**Work to be completed**
Somewhere below are a line with "[r2SCAN meta-GGA] TiTa4Nb4" and a later line with "[r2SCAN+rVV10] CuIn8As7S32 (I-4): formation". Output exactly those lines and all lines between them.

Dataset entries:
-*-*-
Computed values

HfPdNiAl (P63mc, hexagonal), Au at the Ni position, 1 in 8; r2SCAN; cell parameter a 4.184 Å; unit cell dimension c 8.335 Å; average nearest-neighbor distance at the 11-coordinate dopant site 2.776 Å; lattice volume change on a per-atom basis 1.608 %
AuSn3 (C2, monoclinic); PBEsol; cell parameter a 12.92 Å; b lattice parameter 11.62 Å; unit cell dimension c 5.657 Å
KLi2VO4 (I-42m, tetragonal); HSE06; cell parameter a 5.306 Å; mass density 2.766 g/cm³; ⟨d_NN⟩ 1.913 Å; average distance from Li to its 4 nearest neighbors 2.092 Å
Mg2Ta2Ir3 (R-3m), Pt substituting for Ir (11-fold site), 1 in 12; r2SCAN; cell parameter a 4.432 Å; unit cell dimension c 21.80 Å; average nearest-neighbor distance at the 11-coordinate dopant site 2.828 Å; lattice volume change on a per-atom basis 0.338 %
-*-*-
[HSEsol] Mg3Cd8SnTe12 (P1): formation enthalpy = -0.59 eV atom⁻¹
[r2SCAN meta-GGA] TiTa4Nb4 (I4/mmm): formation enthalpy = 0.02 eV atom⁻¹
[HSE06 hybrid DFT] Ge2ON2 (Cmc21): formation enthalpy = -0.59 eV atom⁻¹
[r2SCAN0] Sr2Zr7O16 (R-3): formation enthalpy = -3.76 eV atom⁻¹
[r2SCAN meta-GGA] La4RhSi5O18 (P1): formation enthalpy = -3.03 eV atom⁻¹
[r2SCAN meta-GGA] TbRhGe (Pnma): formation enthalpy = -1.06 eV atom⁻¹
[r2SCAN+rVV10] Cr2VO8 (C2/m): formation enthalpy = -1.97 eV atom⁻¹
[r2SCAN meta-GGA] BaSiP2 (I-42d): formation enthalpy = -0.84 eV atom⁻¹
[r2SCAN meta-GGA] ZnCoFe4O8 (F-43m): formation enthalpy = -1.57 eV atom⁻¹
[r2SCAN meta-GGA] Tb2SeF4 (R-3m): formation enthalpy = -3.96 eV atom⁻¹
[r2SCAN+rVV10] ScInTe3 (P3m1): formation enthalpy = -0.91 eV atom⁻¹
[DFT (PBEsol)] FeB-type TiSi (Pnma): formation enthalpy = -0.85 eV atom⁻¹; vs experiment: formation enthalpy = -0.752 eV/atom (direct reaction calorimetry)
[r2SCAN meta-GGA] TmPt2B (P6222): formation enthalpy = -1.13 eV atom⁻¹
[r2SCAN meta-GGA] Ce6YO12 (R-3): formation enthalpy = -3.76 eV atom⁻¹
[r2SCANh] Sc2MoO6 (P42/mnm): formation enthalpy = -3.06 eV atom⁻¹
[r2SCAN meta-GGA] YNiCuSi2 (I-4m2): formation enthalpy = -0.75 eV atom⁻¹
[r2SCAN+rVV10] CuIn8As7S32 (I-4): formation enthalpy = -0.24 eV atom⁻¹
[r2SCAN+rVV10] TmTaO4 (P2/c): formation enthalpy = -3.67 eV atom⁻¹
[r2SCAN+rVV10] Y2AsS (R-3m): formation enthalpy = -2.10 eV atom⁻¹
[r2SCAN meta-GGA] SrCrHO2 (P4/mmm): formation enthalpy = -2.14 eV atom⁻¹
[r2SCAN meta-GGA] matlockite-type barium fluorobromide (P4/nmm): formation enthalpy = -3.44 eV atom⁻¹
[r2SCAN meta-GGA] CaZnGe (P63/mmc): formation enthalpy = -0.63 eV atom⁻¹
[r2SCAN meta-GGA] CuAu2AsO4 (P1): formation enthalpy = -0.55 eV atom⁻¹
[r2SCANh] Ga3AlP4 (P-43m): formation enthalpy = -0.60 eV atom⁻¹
-*-*-
**Solution for this problem**
[r2SCAN meta-GGA] TiTa4Nb4 (I4/mmm): formation enthalpy = 0.02 eV atom⁻¹
[HSE06 hybrid DFT] Ge2ON2 (Cmc21): formation enthalpy = -0.59 eV atom⁻¹
[r2SCAN0] Sr2Zr7O16 (R-3): formation enthalpy = -3.76 eV atom⁻¹
[r2SCAN meta-GGA] La4RhSi5O18 (P1): formation enthalpy = -3.03 eV atom⁻¹
[r2SCAN meta-GGA] TbRhGe (Pnma): formation enthalpy = -1.06 eV atom⁻¹
[r2SCAN+rVV10] Cr2VO8 (C2/m): formation enthalpy = -1.97 eV atom⁻¹
[r2SCAN meta-GGA] BaSiP2 (I-42d): formation enthalpy = -0.84 eV atom⁻¹
[r2SCAN meta-GGA] ZnCoFe4O8 (F-43m): formation enthalpy = -1.57 eV atom⁻¹
[r2SCAN meta-GGA] Tb2SeF4 (R-3m): formation enthalpy = -3.96 eV atom⁻¹
[r2SCAN+rVV10] ScInTe3 (P3m1): formation enthalpy = -0.91 eV atom⁻¹
[DFT (PBEsol)] FeB-type TiSi (Pnma): formation enthalpy = -0.85 eV atom⁻¹; vs experiment: formation enthalpy = -0.752 eV/atom (direct reaction calorimetry)
[r2SCAN meta-GGA] TmPt2B (P6222): formation enthalpy = -1.13 eV atom⁻¹
[r2SCAN meta-GGA] Ce6YO12 (R-3): formation enthalpy = -3.76 eV atom⁻¹
[r2SCANh] Sc2MoO6 (P42/mnm): formation enthalpy = -3.06 eV atom⁻¹
[r2SCAN meta-GGA] YNiCuSi2 (I-4m2): formation enthalpy = -0.75 eV atom⁻¹
[r2SCAN+rVV10] CuIn8As7S32 (I-4): formation enthalpy = -0.24 eV atom⁻¹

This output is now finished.